The National Judicial Appointments Commission (NJAC):

  • The Parliament passed the Constitution (99th Amendment) Act, 2014, and the National Judicial Appointments Commission (NJAC) Act, 2014.
  • These two laws provided for an independent commission to appoint judges to the SC and High Courts, replacing the collegium system.
  • The NJAC comprised six members:
    • Chief Justice of India (Chairperson)
    • Two senior-most Supreme Court judges
    • Union Minister of Law and Justice
    • Two eminent persons from civil society (one from SC/ST/OBC/minorities or women) to be nominated by a committee comprising the CJI, the PM, and the LoP in Lok Sabha.
  • It enjoyed near-unanimous political support and was ratified by 16 state legislatures.

Striking Down of NJAC (2015):

  • The Supreme Court declared NJAC unconstitutional in a 4:1 judgment.
  • Key issue: Veto power of non-judicial members, allowing any two NJAC members to reject a recommendation and risking the judiciary being outnumbered by the executive.
  • The Court invoked the Basic Structure Doctrine, ruling that judicial primacy in appointments is essential for judicial independence.
  • Justice Jasti Chelameswar’s dissenting opinion: Criticized the collegium system’s secrecy, lack of transparency, and lobbying.
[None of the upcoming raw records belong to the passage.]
Simulation summary

compound  space group  case  method  remark  result
GeTe  -  (11-20) film, about 13 Å thick  HSE06  -  ionization potential 5.07 eV
niobium disulfide  P6$_{3}$/mmc, #194  -  optB88-vdW  doubtful  N(E) within ~0.4 eV of E$_{F}$ 0.686 states/eV per atom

r2SCAN+rVV10 run on NH2/wz-ZnO(10-10), hydroxylated (terminal OH: 3.0 nm⁻², bridging OH: 3.0 nm⁻², H2O: 3.0 nm⁻²), coverage 0.75 per nm², intact (remark: not checked against measurements) finished: adsorption energy (negative if bound) = -0.53 eV
ωB97M-V//r2SCAN+rVV10 run on (benzene)(1,3-cyclohexadiene)ruthenium adsorbed on hydroxylated monoclinic HfO2(-111), with 2.3 terminal OH and 2.3 bridging OH per nm², coverage 0.76 per nm², intact (remark: not checked against measurements) finished: adsorption energy (negative if bound) = -1.04 eV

formula; space group; theory; mean atomic volume [Å³ per atom]; measured
WCl6; R-3; PBE0; 35.3; volume = 25.50 Å³/atom (diffraction)
L12 YPd₃; Pm3̄m; LDA; 16.2; volume = 16.89 Å³/atom (diffraction)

Simulation summary

[r2SCAN meta-GGA] tetragonal YPt2Si2 (P4/nmm, tetragonal): calculated band gap = 0.00 eV [experiment: band gap = 0 eV (a metal, no gap)]
[r2SCAN meta-GGA] tetragonal TbRhSi3 (I4mm, tetragonal) (remark: 4f moments left out): net moment = 0.00 μB per atom
[r2SCAN meta-GGA] rutile SnO2: bulk modulus = 207 GPa [experiment: bulk modulus = 212.31 GPa (rutile, 298 K, adiabatic, Hill average from single-crystal constants, ultrasonic pulse)]
[DFT (PBE)] BaScSb (I4/mmm): net moment = 0.26 μB per atom
[a learned potential, on a structure that the potential relaxed and DFT didn't] cubic Os2ZrGa (Fm-3m, cubic): volume by a learned potential, on a structure that it relaxed and DFT didn't = 15.56 Å³ per atom, formation energy by a learned potential, on a structure that it relaxed and DFT didn't = -0.284 eV per atom, energy above rivals by a learned potential, on a structure that it relaxed and DFT didn't = 155 meV per atom
[an optimally tuned hybrid (PBE-based)] rhombohedral Na2GeTeO6 (R3, rhombohedral): tuned share of exact exchange at short range = 27.1 %, spread of the Wannier function that it's tuned on = 0.86 Å²
[DFT (PBE)] BaZnGe (P-6m2), (10-11) surface: surface energy = 0.64 J/m²
[HSE06 hybrid DFT] rhombohedral Pb3TiO6 (R3, rhombohedral): calculated band gap = 2.43 eV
Simulation summary

substitutional Ta on the Ru site at the Σ5(310)[001] symmetric tilt grain boundary of CsCl-type RuAl, solute concentration per unit boundary area: 1.18 nm⁻² | r2SCAN (remark: not checked against measurements) | segregation energy at the most favorable site relative to the corresponding bulk RuAl site, negative if segregating: -1.32 eV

{"compound": "rock-salt PbS", "system": "(1 1 0) slab, 12.5 Å thick layer", "method": "hybrid DFT (HSE06)", "computed band gap [eV]": 1.60, "observed": "bulk PbS (Fm-3m): band gap 0.41 eV (direct)"}
{"compound": "rhombohedral SnSb2Te4", "space_group": "R-3m", "system": "free-standing 2D crystal, 1L", "method": "DFT-LDA", "computed direct band gap [eV]": 0.718}
{"compound": "orthorhombic CoFe", "space_group": "Cmmm", "system": "(1 0 0) slab, 5.6 Å thick layer", "method": "DFT (PBEsol)", "electronic DOS in a window of about ±0.2 eV centered on the Fermi energy [states/eV per atom]": 1.156, "degree of spin polarisation around E_F [%]": -60.50, "largest atomic spin magnetic moment [μB]": 2.894}
{"compound": "CoNi3B2", "space_group": "Fmm2", "method": "DFT-LDA", "magnetic moment per atom [Bohr magnetons per atom]": 0.09}
{"compound": "HfSeTe", "system": "free-standing 2D crystal", "method": "DFT (r2SCAN)", "remark": "doubtful", "work function Φ [eV]": 4.75}
{"compound": "rhombohedral ordered Sc0.5In0.5N", "space_group": "R-3m", "method": "PET-OMAD-S (machine-learned potential)", "E_f [eV per atom]": -0.94}
{"compound": "vulcanite (CuTe)", "system": "free-standing 2D crystal, 2-layer-thick film", "method": "PBE+D3(BJ)", "work function Φ [eV]": 4.40}
{"compound": "rhombohedral SnBiSbTe4", "space_group": "R3m", "system": "free-standing 2D crystal, 1L", "method": "hybrid DFT (HSE06)", "remark": "doubtful", "EA [eV]": 4.22}
{"compound": "hexagonal WCu5", "space_group": "P6_322", "method": "DFT (PBEsol)", "E_f [eV per atom]": 0.34}
{"compound": "monoclinic YSc3AlGaN6", "space_group": "C2", "method": "DFT (r2SCAN)", "hole effective mass m_h* harmonically averaged over directions [m_0]": 0.502, "formation energy referenced to the C2 phases of YSc4GaN6 and YAl4GaN6 [meV atom⁻¹]": 30.08}
{"compound": "orthorhombic HgSO4", "space_group": "Pmn2_1", "system": "(1 0 0) slab, 16.4 Å thick layer", "method": "HSEsol", "computed direct band gap [eV]": 3.594}
{"compound": "monoclinic Ca2Ti2MnO8", "space_group": "C2/m", "method": "hybrid DFT (HSE06)", "remark": "doubtful: it includes the strain energy of another functional's geometry", "formation energy referenced to the C2/m phases of Ca2Mn3O8 and Ca2Ti3O8 [meV atom⁻¹]": -6.543}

Computed values

formula  symmetry  system  functional  result
hexagonal NbBeB  P-6m2, no. 187  -  PBEsol, quasi-harmonic to first order  average linear thermal expansion coefficient at 300 K (PBEsol) 5.3 ppm/K; PBEsol mean coefficient of linear thermal expansion (CLTE) between 300 and 1000 K 7.0 ppm/K; average Grüneisen parameter at 300 K (PBEsol) 1.38; PBEsol thermal pressure coefficient at 300 K 3.71 MPa/K
triclinic Ba<sub>3</sub>Sr<sub>2</sub>Ge<sub>3</sub>  P1, no. 1  -  r²SCAN  enthalpy of formation -0.63 eV atom⁻¹
orthorhombic ZrZnInAl  Pmmm, no. 47  -  r²SCAN  net magnetic moment μ 0.00 Bohr magnetons per atom
hexagonal ThPtGe  P-6m2, no. 187  -  GGA-PBEsol  net magnetic moment μ 0.00 Bohr magnetons per atom
monoclinic Mg<sub>2</sub>C<sub>2</sub>AsN<sub>3</sub>  C2, no. 5  -  optB86b-vdW  net magnetic moment μ 0.00 Bohr magnetons per atom
monoclinic Na<sub>5</sub>LiB<sub>6</sub>O<sub>12</sub>  C2, no. 5  element: Li  a learned potential, harmonic, on a structure that the potential relaxed and DFT didn't  minimum optical mode frequency at Γ from a machine-learning force field (MLFF, imaginary modes negative) 63 cm⁻¹; highest Γ-point phonon frequency without LO-TO splitting (machine-learning potential) 1606 cm⁻¹; phonon ω<sub>min</sub> over cell-doubling q (ML potential, < 0 if imaginary) 41 cm⁻¹; wavenumber of the largest imaginary mode from a machine-learned force field (written as negative, 0 if absent) 0 cm⁻¹; maximum phonon frequency (machine-learning potential) 1612 cm⁻¹; average phonon frequency from a machine-learning interatomic potential 539 cm⁻¹
rhombohedral Ge<sub>3</sub>(BO<sub>3</sub>)<sub>2</sub>  R-3c, no. 167  -  r2SCAN+rVV10  computed E<sub>gap</sub> 3.49 eV
trigonal Bi<sub>2</sub>Sn<sub>2</sub>Te<sub>5</sub>  P-3m1, no. 164  -  HSE  computed E<sub>gap</sub> 0.70 eV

Within LDA, the I_Se defect (site 2 of 4) in TiMo3Se8 (P-6m2, no. 187) (substituted fraction x = 1/24) is found to have an electronic density of states near the Fermi level (within about 0.4 eV) of 0.319 states/eV per atom.

TiIn3 (I4/mmm, no. 139) was studied in r2SCAN+SOC, where its volume equals 21 Å3/atom.

Within PET-MAD-S 1.6 (machine-learned potential), the neutral H_i defect in MgRhCu2 (P4/mmm, no. 123) (32-atom cell, μ_i = μ_i(pure element)) is found to have an E_form of -0.3 eV.

Within HSE, La3CdAlS7 (P63, no. 173) is found to have a calculated maximum gap around the Fermi energy of 3.302 eV and a calculated occupied-unoccupied gap of 3.302 eV.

Argued that NJAC was a better alternative if properly structured.
  • Justice Kurian Joseph (concurring judgment):
    • Acknowledged lack of transparency, accountability, and credibility in the collegium system.
    • Later regretted striking down NJAC, citing collegium failures.

Can NJAC be Revived?

  • The NJAC was struck down before being tested in practice, leaving room for revisiting judicial reforms.
  • Alternative proposals suggest modifications:
    • Giving the CJI a casting vote to ensure judicial predominance.
    • Eliminating the veto power of non-judicial members.
    • Ensuring appointments are not subject to executive reconsideration.

Conclusion and the Way Forward:

  • The NJAC case was a missed opportunity for judicial reforms.
  • Growing concerns over collegium opacity and internal politics warrant a fresh debate on judicial appointments.
  • A balanced system ensuring both judicial independence and accountability remains a key issue in India’s constitutional framework.